The East Osceola Slide rises from Greeley Pond parallel to the old Mt. Osceola Trail. It has two branches and almost looks like a ski trail. According to Steve, from Mountain Wandering, this slide was formed in 1892 and was used as a descent route from Mt. Osceola before the trail was built. These days it is occasionally descended by backcountry skiers. Beyond that it is hard to find much information about this slide which leads me to think that is rarely climbed. We first saw it last year while climbing a slide on the other side of Greeley Pond last year. We have wanted to go back ever since and now was the time.
Our plan was to start at the Greeley Pond trailhead, hike 1.5 miles to the pond and set up camp close to the base of the slide. From there we would find a route to the slide, climb it and return to camp.
The hike to Greeley Pond from the trailhead is 1.5 miles of easy going through a beautiful forest. Before long we found ourselves at the pond with the East Osceola Slide looming above us. The trees around Greeley Pond are dense and the ground is rarely level which made it challenging to find a suitable campsite so we ended up setting up camp in the exact same spot we used last year.
We quickly set up camp and stowed any gear that was not essential for climbing. We knew the slide was near our camp so we planned to bushwhack through the densely packed pine trees until we hit the slide. Once we climbed the slide we knew that we were facing another bushwhack that would lead us to the current Mt. Osceola trail and back to camp. Beyond that we didn’t know what to expect.
Moving through the trees with packs was extremely difficult. We tripped, got stuck between trees and even had to take our packs off to squeeze between narrow openings but we kept moving forward and there it was.
Somehow we emerged onto the slide in the perfect spot. To our left was a dense thicket of trees and to our right was the slide; we went right.There were no boot tracks in front of us; it had been awhile since anyone had climbed here.
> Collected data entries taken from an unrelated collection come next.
{"formula": "SrLaAu2", "sg": "Amm2, orthorhombic", "xc": "r2SCAN", "width of hyperbolic range [eV]": 0.00, "mean interband ε2 from 800 to 2500 nm": 36}
{"formula": "Ba2ErCu3O7", "sg": "Pmmm", "xc": "r2SCAN", "elastic constant (C44) [GPa]": 57.7, "elastic constant (C55) [GPa]": 47.3, "elastic constant (C66) [GPa]": 100}
{"formula": "Ca2Zn7Al", "sg": "P-4m2", "xc": "r2SCAN", "permittivity at 633 nm (ε1)": -13, "permittivity at 633 nm (ε2)": 15}
{"formula": "YRu3B2", "sg": "P6/mmm", "xc": "r2SCAN", "wavelength (dip in reflectance) [nm]": 520, "reflectance (dip in reflectance) [%]": 42}
{"formula": "CrNiIr", "sg": "Imm2, orthorhombic", "xc": "r2SCAN", "calculated band gap with spin-orbit coupling [eV]": 0.00}
{"formula": "RhZn2In", "sg": "I4/mmm, tetragonal", "xc": "r2SCAN", "plasma frequency [eV]": 5.36, "rms Fermi velocity [×10⁵ m/s]": 8.00, "resistivity times mean free path [×10⁻¹⁶ Ω m²]": 13.9, "lowest plasma frequency [eV]": 4.08, "highest plasma frequency [eV]": 5.89, "resistivity times mean free path along best axis [×10⁻¹⁶ Ω m²]": 11.6}
{"formula": "Rb4OBr2", "sg": "I4/mmm", "xc": "GW (G0W0@r²SCAN)", "calculated band gap [eV]": 2.56}
{"formula": "SrCa2AsCl3", "sg": "P4/mmm, tetragonal", "xc": "r²SCAN+rVV10", "energy of formation [eV/atom]": -2.35}
{"formula": "La2Pm3PuN6", "sg": "C2/m", "xc": "r2SCAN", "states at Fermi level with spin-orbit coupling [per eV per atom]": 0.30}
{"formula": "C7H13N3O5", "sg": "P21, monoclinic", "xc": "r²SCAN+rVV10", "electron mass (along b) [m_e]": 6.6, "electron mass (along a) [m_e]": 20}
{"formula": "Cs2Rb3KBr6", "sg": "C2/m", "xc": "r²SCAN+rVV10", "hole mass (along a) [m_e]": 3.2, "hole mass (along b) [m_e]": 4.6, "hole mass (normal to the ab plane) [m_e]": 5.2}
{"formula": "CsMnSbS3", "sg": "Cmcm, orthorhombic", "xc": "r²SCAN+rVV10 shifted to the HSE06 gap", "refractive index at long wavelengths": 3.13, "electronic permittivity": 9.78, "refractive index at 589 nm": 2.62, "birefringence at long wavelengths": 1.453, "birefringence at 589 nm": 1.317, "onset of direct absorption at 1 per μm [eV]": 0.99}
{"formula": "V4C2SbS", "sg": "P-6m2, hexagonal", "xc": "r2SCAN", "net moment [μB/atom]": 0.00}
{"formula": "Pb2ReF8", "sg": "P-1, triclinic", "xc": "HSE06", "calculated band gap [eV]": 3.97}
{"formula": "NbRu2Ir", "sg": "P4/mmm, tetragonal", "case": "99Ru Mössbauer effect", "xc": "r2SCAN", "isomer shift against Ru metal (Ru) [mm/s]": -0.03, "quadrupole coupling (Ru) [mm/s]": -0.08, "field gradient Vzz (Ru) [×10²¹ V/m²]": -1.09, "field gradient's asymmetry (Ru)": 0.80}
{"formula": "Zr2AgAl3", "sg": "R-3m, rhombohedral", "xc": "r2SCAN", "Curie temperature [K]": 216, "mean field temperature [K]": 419, "Curie Weiss temperature [K]": 419, "magnon bandwidth [meV]": 513}
{"formula": "Zr5TiAu2", "sg": "P-4m2, tetragonal", "xc": "r2SCAN", "mean Bader basin volume (Zr) [Å³]": 17.7, "mean Bader basin volume (Ti) [Å³]": 14.3, "mean Bader basin volume (Au) [Å³]": 29.5}
{"formula": "CaMnO2", "sg": "P4/mmm", "xc": "r²SCAN+U", "mean electron mass [m_e]": 0.34}
{"formula": "Ta2NbMo3", "sg": "P4/mmm, tetragonal", "xc": "r2SCAN", "interband ε2 (3 eV)": 21, "interband ε2 (5 eV)": 19}
{"formula": "Er2SiO4Se", "sg": "Pbcm, orthorhombic", "xc": "r2SCAN", "field gradient Vzz (Si) [×10²¹ V/m²]": 2.36, "field gradient's asymmetry (Si)": 0.14, "field gradient Vzz (Se) [×10²¹ V/m²]": 4.83, "field gradient's asymmetry (Se)": 0.95}
{"formula": "Sr2ZrGeO6", "sg": "Fm-3m, cubic", "xc": "r2SCAN", "electrons per atom (filled shells, Zr 4d)": 1.9, "band centre from the valence band top (filled shells, Zr 4d) [eV]": -3.23, "electrons per atom (filled shells, Ge 4s)": 0.6, "band centre from the valence band top (filled shells, Ge 4s) [eV]": -7.38, "electrons per atom (filled shells, Ge 4p)": 0.9, "band centre from the valence band top (filled shells, Ge 4p) [eV]": -4.54}
{"formula": "YRuIn2", "sg": "Cmcm, orthorhombic", "xc": "r2SCAN", "resistivity times mean free path along worst axis [×10⁻¹⁶ Ω m²]": 25.0}
{"formula": "Rb4PtSi2O7", "sg": "P-1, triclinic", "xc": "r²SCAN shifted to the HSE06 gap", "refractive index at 589 nm (at 16° from c)": 1.63, "refractive index at 589 nm (at 12° from a)": 1.64, "refractive index at 589 nm (at 49° from b)": 1.74}
{"formula": "ZnFe2Cl8", "sg": "C2/m", "xc": "r²SCAN+U+rVV10", "electrons per atom (filled shells, Zn 3d)": 10, "band centre from the valence band top (filled shells, Zn 3d) [eV]": -5.12, "electrons per atom (filled shells, Fe 3d)": 5.8, "band centre from the valence band top (filled shells, Fe 3d) [eV]": -5.23, "electrons per atom (filled shells, Cl 3p)": 5.5, "band centre from the valence band top (filled shells, Cl 3p) [eV]": -1.54}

Computed values

triclinic CsCuS$_6$ (P-1, No. 2) was studied in BLYP (remark: it relaxed far from the starting structure), where its lattice parameter a equals 8.186 Å, its length of lattice vector b equals 17.149 Å, its c-axis lattice parameter equals 11.618 Å, its lattice angle α equals 79.39 degrees, its lattice angle β equals 82.35 degrees and its unit-cell parameter γ equals 81.58 degrees.
Within vdW-DF3-opt2, rutile tin(IV) oxide (P4$_2$/mnm, No. 136) is found to have a bulk modulus K of 185 GPa. When SnO2 (P42/mnm) is measured, the bulk modulus is 205 GPa.
Within DD-r2SCANH, cubic dysprosium sesquioxide (Dy$_2$O$_3$) (Ia-3, No. 206) (at the r²SCAN equilibrium geometry) (remark: 4f levels left out) is found to have a calculated lowest direct bandgap of 6.64 eV. Experiment gives Dy2O3 (Ia-3) a band gap of 4.9 eV.
GaBr3 (P21/c) was studied in vdW-DF2, where its cell volume per atom equals 35 Å³ per atom. Experimentally, it has a volume of 32.76 Å³/atom (diffraction).
tetragonal Rb$_2$Cu$_2$TiS$_4$ (P4$_2$/mcm, No. 132) (at the r²SCAN equilibrium geometry) was studied in HSE06 with spin-orbit coupling, where its calculated lowest direct bandgap equals 3.00 eV.
Within r2SCAN+D4, Ca4GdO(BO3)3 (Cm) is found to have a bulk modulus K of 110 GPa.
Within r2SCAN+rVV10, rock-salt AgCl (Fm-3m) is found to have a C33 of 81.2 GPa, a C44 of 4.6 GPa and a C66 of 4.6 GPa. Experiment gives it a C44 of 6.2 GPa (295 K).
Within PBE+D3, rhombohedral Sb (R-3m) is found to have a longitudinal acoustic velocity (v$_L$) of 3.61 km/s, a shear sound velocity of 2.18 km/s and a Debye temperature of 219 K. Experiment gives Sb (R-3m) a longitudinal speed of sound of 3.14 km/s (298 K), a transverse speed of sound of 1800 m/s (α-As type) and a Debye temperature of 211 K (rhombohedral, 0 K).
Within r2SCAN+D4, CdI2-type vanadous chloride is found to have a lattice parameter a of 3.555 Å and a c-axis lattice parameter of 5.899 Å. Experiment gives it a = 3.601, c = 5.835 Å (CdI2 type).
monoclinic zinc tungsten oxide (ZnWO$_4$) (P2/c, No. 13) (at the r²SCAN equilibrium geometry) was studied in PBE0, where its calculated E$_{gap}$ equals 5.2 eV.
Within PBE+U, phenakite-type lithium orthomolybdate is found to have a lattice parameter a of 14.522 Å and a c-axis lattice parameter of 9.677 Å. In the lab, it shows a = 14.24 Å.
Within r2SCAN+D4, C15 ZrMo2 (Fd-3m) is found to have a ΔH$_f$ of -0.1 eV atom⁻¹. In experiments on it, the formation enthalpy is -17.4 kJ/mol, or -0.06011 eV/atom (powder, high-temperature direct synthesis calorimetry).
Within r2SCAN+D3, orthorhombic titanium(III) oxide chloride (TiOCl) (Pmmn, No. 59) is found to have a ΔH$_f$ of -2.6 eV atom⁻¹. When it is measured, the formation enthalpy is -180 kcal/mol (298 K).
Within r2SCANh, calcium magnesium orthosilicate olivine is found to have a lattice parameter a of 11.076 Å, a length of lattice vector b of 6.353 Å and a c-axis lattice parameter of 4.804 Å. Measurements on CaMgSiO4 (Pnma) find a = 11.11, b = 6.389, c = 4.828 Å (diffraction, on the paper's own axes).
hcp zinc metal (P6$_3$/mmc, No. 194) was studied in vdW-DF-cx (remark: without LO-TO splitting), where its highest-frequency Γ mode without LO–TO splitting equals 144 cm^-1. Experiment gives Zn (P63/mmc) a highest zone-centre phonon of 4.57 THz (hcp, 80 K, Γ3+ mode).
tetragonal tungsten silicide (I4/mmm, No. 139) was studied in B3LYP, where its ΔH$_f$ equals 0.0 eV atom⁻¹. Experiment gives WSi2 (I4/mmm) a formation enthalpy of -22 kcal/mol (C11 tetragonal).
Within vdW-DF-cx, CrB-type scandium monosilicide is found to have a lattice parameter a of 3.960 Å, a length of lattice vector b of 9.845 Å and a c-axis lattice parameter of 3.649 Å. When ScSi (Cmcm) is measured, a = 3.988, b = 9.882, c = 3.659 Å (powder, experimental cell quoted from ICSD 42946, on the paper's own axes).
Sr2CuO2Cl2 (I4/mmm) was studied in PBE0 (remark: in its own antiferromagnetic order), where its net magnetic moment μ equals 0.0 μB per atom.
perovskite barium metastannate was studied in r2SCAN meta-GGA, where its bulk modulus K equals 159 GPa. Measurements on it find a bulk modulus of 145.87 GPa (cubic, ceramic, 298 K, about 95% dense, derived from measured E and G).
monoclinic cadmium tetraphosphide (CdP$_4$) (P2$_1$/c, No. 14) was studied in HSE06 hybrid DFT, where its calculated lowest direct bandgap equals 1.22 eV. When it is measured, the band gap is 1.15 eV (monoclinic, polycrystal, thermal gap from electrical measurements, resistivity and Hall constant).
Within r2SCAN0, hcp holmium (P6$_3$/mmc, No. 194) (remark: 4f moments left out) is found to have a net magnetic moment μ of 0.7 μB per atom. In experiments on Ho (P63/mmc), the saturation moment per atom is 10.34 μB (magnetization).
hexagonal Sc$_5$Sn$_3$ (P6$_3$/mcm, No. 193) was studied in DFT (PBEsol), where its lattice parameter a equals 8.347 Å and its c-axis lattice parameter equals 6.007 Å. As measured, it has a = 8.35, c = 6.055 Å (diffraction).
triclinic CuWO4 (P-1) was studied in MS2 (remark: in its own antiferromagnetic order), where its net magnetic moment μ equals 0.0 μB per atom.
Within vdW-DF2, cubic perovskite potassium trifluoromanganate is found to have a Mn spin magnetic moment m$_s$ of 4.15 μ_B. Experiment gives it an ordered moment of 5.1 μB (perovskite, for Mn, neutron diffraction).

After the first pitch we were greeted with a gentle snow climb which reminded me a lot of Shoestring Gully. The East Osceola slide looked like it would be a series of steep pitches separated by snowy sections; just like Shoestring. At some point the slide separates into a left branch and a right branch. The separation is hard to spot but we chose the left branch because it looked like a better route.
There is no guidebook for this climb so we didn’t know when it would end. Eventually the trees got smaller and the route narrowed which meant we were getting near the top and the climb would probably soon come to an end.
The end of the slide is not a glorious summit; instead it is a wall of trees that we would need to bushwhack through. On this climb the journey really is the destination. We reached the top of slide just as darkness was setting in. We took a minute to have a snack, put on headlamps and change out of our frozen gloves; then we headed into the trees.
Our plan was to bushwhack to our right until we met up with the Mt. Osceola Trail. By this point we were tired, it was dark and temps were in single digits and the narrowly spaced trees were unforgiving. We had to zig zag around thickets of pines to find passable routes. I had to take my pack off to get through narrow spots several times.
The next day we packed up camp and hiked the easy 1.5 miles back to the car. The East Osceola Slide is one of the most exciting routes that we have ever climbed. I am almost hesitant to write this report as I feel I am sharing one of the best kept climbing secrets in the Whites. However if you are looking for a technical ascent in the Whites that is off the beaten path; this is it!